A student from Bangladesh received a “leave India” notice for posting photographs of an anti-Citizenship Amendment Act protest on social media.

There are many more such instances that clearly point at the university’s inclination towards a particular political ideology which is inimical to Tagore’s ideals of humanism.  Significantly, the Shiksha Sanskriti Utthan Nyas, the education wing of the RSS headed by Dinanath Batra has called for removal of Tagore’s philosophy on nationalism and patriotism from NCERT text books.

Rabindranath Tagore’s book on Nationalism

The Hindu right wing groups are against Tagore’s concept as the poet had famously said: “Patriotism cannot be our final spiritual shelter; my refuge is humanity. I will not buy glass for the price of diamonds, and I will never allow patriotism to triumph over humanity as long as I live.”

Scarred past

To blame the university’s present dispensation for its downfall will however be a travesty. For the last several years the university has been frequently embroiled in controversy.  In 2004, Rabindranath Tagore’s 1913 Nobel prize medal was stolen from the campus. Soon after another scandal hit the institution when its vice-chancellor Dilip Sinha, and a lecturer Mukti Deb were arrested by the CID on charges of forgery.

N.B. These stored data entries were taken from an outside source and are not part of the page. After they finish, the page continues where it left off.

Relaxed surfaces of SrIr2Sb2 (P4/nmm)

Miller indices refer to the conventional cell with roughly a = 4.4 Å, c = 10.6 Å. A slab's termination, or an adsorbate's site, needn't be the most stable one. Unless it was free, the lattice is the bulk crystal's, which may come from another functional.

A (100) slab (12 Ir, 12 Sb and 6 Sr atoms), relaxed in r2SCAN:
30
Lattice="4.5689 0 0 0 10.601 0 0 0 26.8223" pbc="T T F"
Sb 3.427 5.148 7.386
Sb 1.142 1.146 7.686
Ir 1.142 3.841 7.664
Sr 1.142 8.162 7.807
Ir 3.427 0.089 8.303
Ir 3.427 6.532 9.748
Sb 1.142 5.267 9.81
Sr 3.427 2.661 9.945
Ir 1.142 10.534 10.168
Sb 3.427 9.096 10.258
Ir 1.142 4.106 12.187
Sb 3.427 5.395 12.2
Sb 1.142 1.47 12.291
Ir 3.427 0.002 12.366
Sr 1.142 7.851 12.365
Sr 3.427 2.75 14.457
Sb 3.427 9.131 14.531
Ir 1.142 10.599 14.457
Sb 1.142 5.206 14.622
Ir 3.427 6.495 14.636
Sb 1.142 1.505 16.564
Ir 3.427 0.067 16.655
Sr 1.142 7.94 16.877
Sb 3.427 5.334 17.012
Ir 1.142 4.069 17.074
Ir 1.142 10.512 18.519
Sr 3.427 2.439 19.016
Sb 3.427 9.455 19.136
Ir 3.427 6.76 19.158
Sb 1.142 5.453 19.437

A (101) slab (12 Ir, 12 Sb and 6 Sr atoms), relaxed in r2SCAN:
30
Lattice="4.5689 0 0 0 11.5436 0 0 0 27.9827" pbc="T T F"
Sr 3.427 6.252 8.09
Sb 3.427 2.768 8.54
Ir 1.142 3.93 9.184
Sb 3.427 9.584 9.246
Ir 1.142 8.344 9.373
Ir 3.427 0.576 10.145
Sb 1.142 1.7 10.634
Sb 1.142 6.103 10.557
Ir 3.427 7.454 11.041
Sr 3.427 4.017 11.866
Sr 1.142 9.938 11.949
Sb 3.427 0.71 12.826
Ir 1.142 6.582 13.087
Ir 1.142 1.903 13.298
Sb 3.427 7.935 13.612
Sb 1.142 4.302 14.371
Ir 3.427 10.334 14.684
Ir 3.427 5.655 14.896
Sb 1.142 11.527 15.157
Sr 3.427 2.299 16.033
Sr 1.142 8.22 16.117
Ir 1.142 4.783 16.942
Sb 3.427 10.537 17.349
Sb 3.427 6.134 17.426
Ir 1.142 0.118 17.838
Ir 3.427 3.893 18.609
Sb 1.142 2.653 18.737
Ir 3.427 8.307 18.799
Sb 1.142 9.469 19.442
Sr 1.142 5.985 19.893

A (201) slab (20 Ir, 20 Sb and 10 Sr atoms), relaxed in r2SCAN:
50
Lattice="4.5689 0 0 0 21.6887 0 0 0 27.68" pbc="T T F"
Sr 3.427 7.481 8.029
Sb 3.427 10.95 8.593
Ir 1.142 9.774 8.944
Sb 3.427 4.135 9.081
Ir 3.427 13.553 9.218
Sb 1.142 14.874 9.179
Ir 1.142 5.401 9.51
Sr 3.427 17.496 10.053
Sb 1.142 7.777 10.49
Sb 3.427 21.262 10.564
Ir 3.427 9.206 10.73
Ir 1.142 20.053 10.942
Ir 3.427 2.248 11.041
Sr 1.142 11.871 11.167
Sb 1.142 3.458 11.321
Sb 3.427 14.375 11.656
Ir 1.142 15.612 11.865
Sr 3.427 5.951 12.133
Sb 1.142 18.105 12.582
Ir 3.427 19.502 12.683
Ir 1.142 8.733 12.875
Sr 1.142 0.441 13.11
Sb 3.427 10.175 13.157
Sb 3.427 2.866 13.651
Ir 3.427 12.751 13.764
Ir 1.142 4.125 13.916
Sb 1.142 14.011 14.029
Sb 1.142 6.701 14.523
Sr 3.427 16.435 14.57
Ir 3.427 8.144 14.805
Ir 1.142 19.063 14.997
Sb 3.427 20.46 15.098
Sr 1.142 10.926 15.547
Ir 3.427 1.265 15.815
Sb 1.142 2.501 16.024
Sb 3.427 13.418 16.359
Sr 3.427 5.005 16.514
Ir 1.142 14.628 16.639
Ir 3.427 18.512 16.738
Ir 1.142 7.67 16.95
Sb 1.142 17.303 17.116
Sb 3.427 9.1 17.19
Sr 1.142 21.069 17.627
Ir 3.427 11.475 18.17
Sb 3.427 2.002 18.501
Ir 1.142 3.323 18.462
Sb 1.142 12.741 18.599
Ir 3.427 7.102 18.736
Sb 1.142 5.927 19.087
Sr 1.142 9.396 19.651

A (103) slab (16 Ir, 16 Sb and 8 Sr atoms), relaxed in r2SCAN:
40
Lattice="4.5689 0 0 0 17.3279 0 0 0 25.1832" pbc="T T F"
Sb 3.427 2.562 7.452
Ir 3.427 17.274 8.033
Sb 1.142 8.202 8.208
Ir 1.142 10.708 8.437
Sr 1.142 14.424 8.437
Sr 3.427 5.721 8.457
Ir 1.142 3.25 8.61
Sb 1.142 0.637 8.891
Sb 3.427 11.749 8.866
Ir 3.427 8.974 9.336
Sb 3.427 16.09 10.338
Ir 1.142 7.275 10.678
Sb 1.142 4.671 10.756
Ir 3.427 13.476 10.864
Sr 3.427 2.165 11.011
Ir 1.142 16.891 11.334
Sr 1.142 10.779 11.381
Sb 3.427 8.168 11.801
Ir 3.427 5.536 11.943
Sb 1.142 14.285 11.877
Ir 1.142 3.821 13.24
Sb 3.427 12.4 13.307
Sb 1.142 1.188 13.382
Ir 3.427 9.794 13.849
Sr 3.427 15.906 13.803
Sr 1.142 7.192 14.173
Ir 1.142 13.209 14.319
Sb 3.427 4.685 14.427
Ir 3.427 2.082 14.506
Sb 1.142 10.595 14.845
Ir 1.142 0.382 15.848
Sb 3.427 8.72 16.292
Sb 1.142 14.936 16.318
Ir 3.427 6.107 16.573
Sr 1.142 3.636 16.726
Sr 3.427 12.261 16.746
Ir 3.427 15.977 16.746
Sb 3.427 1.155 16.975
Ir 1.142 9.411 17.15
Sb 1.142 6.795 17.731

Deb was appointed on the basis of forged mark sheets and certificates attested by Sinha.

A few years later a girl student of the university was shot dead by a spurned lover at a hostel on the university campus.

A reign of terror had descended on Tagore’s abode of peace, noted historian and former vice chancellor of the University Rajat Kanta Ray alleged in a letter to the then Prime Minister Manmohan Singh in 2012.

The Prime Minister is the chancellor of the university.

Ray had made the damning allegations against his successor   Sushanta Duttagupta, who had allegedly transferred, suspended and sacked employees in large numbers.

In 2014, three students of the university were arrested for allegedly stripping, molesting and filming a junior student.

Then there is trade unionism that further puts spanner in the university’s smooth functioning and progress. Strangely, in one instance teachers of the VB’s Sangeet Bhavan ceased work demanding overtime payment for singing at university functions.

“It’s painful to see the gradual decline of the university, because it is not just an institution. It’s an idea nurtured so passionately by Tagore himself,” said Anusua Roy Choudhury, who had taught there for a short stint.

This decline is visible in the NIRF ranking.  This year it ranked 50 among all Indian universities, 13 notches below its last year’s position of 37. It ranked 11 in 2016, 19 in 2017 and 31 in 2018, as per the NIRF assessment.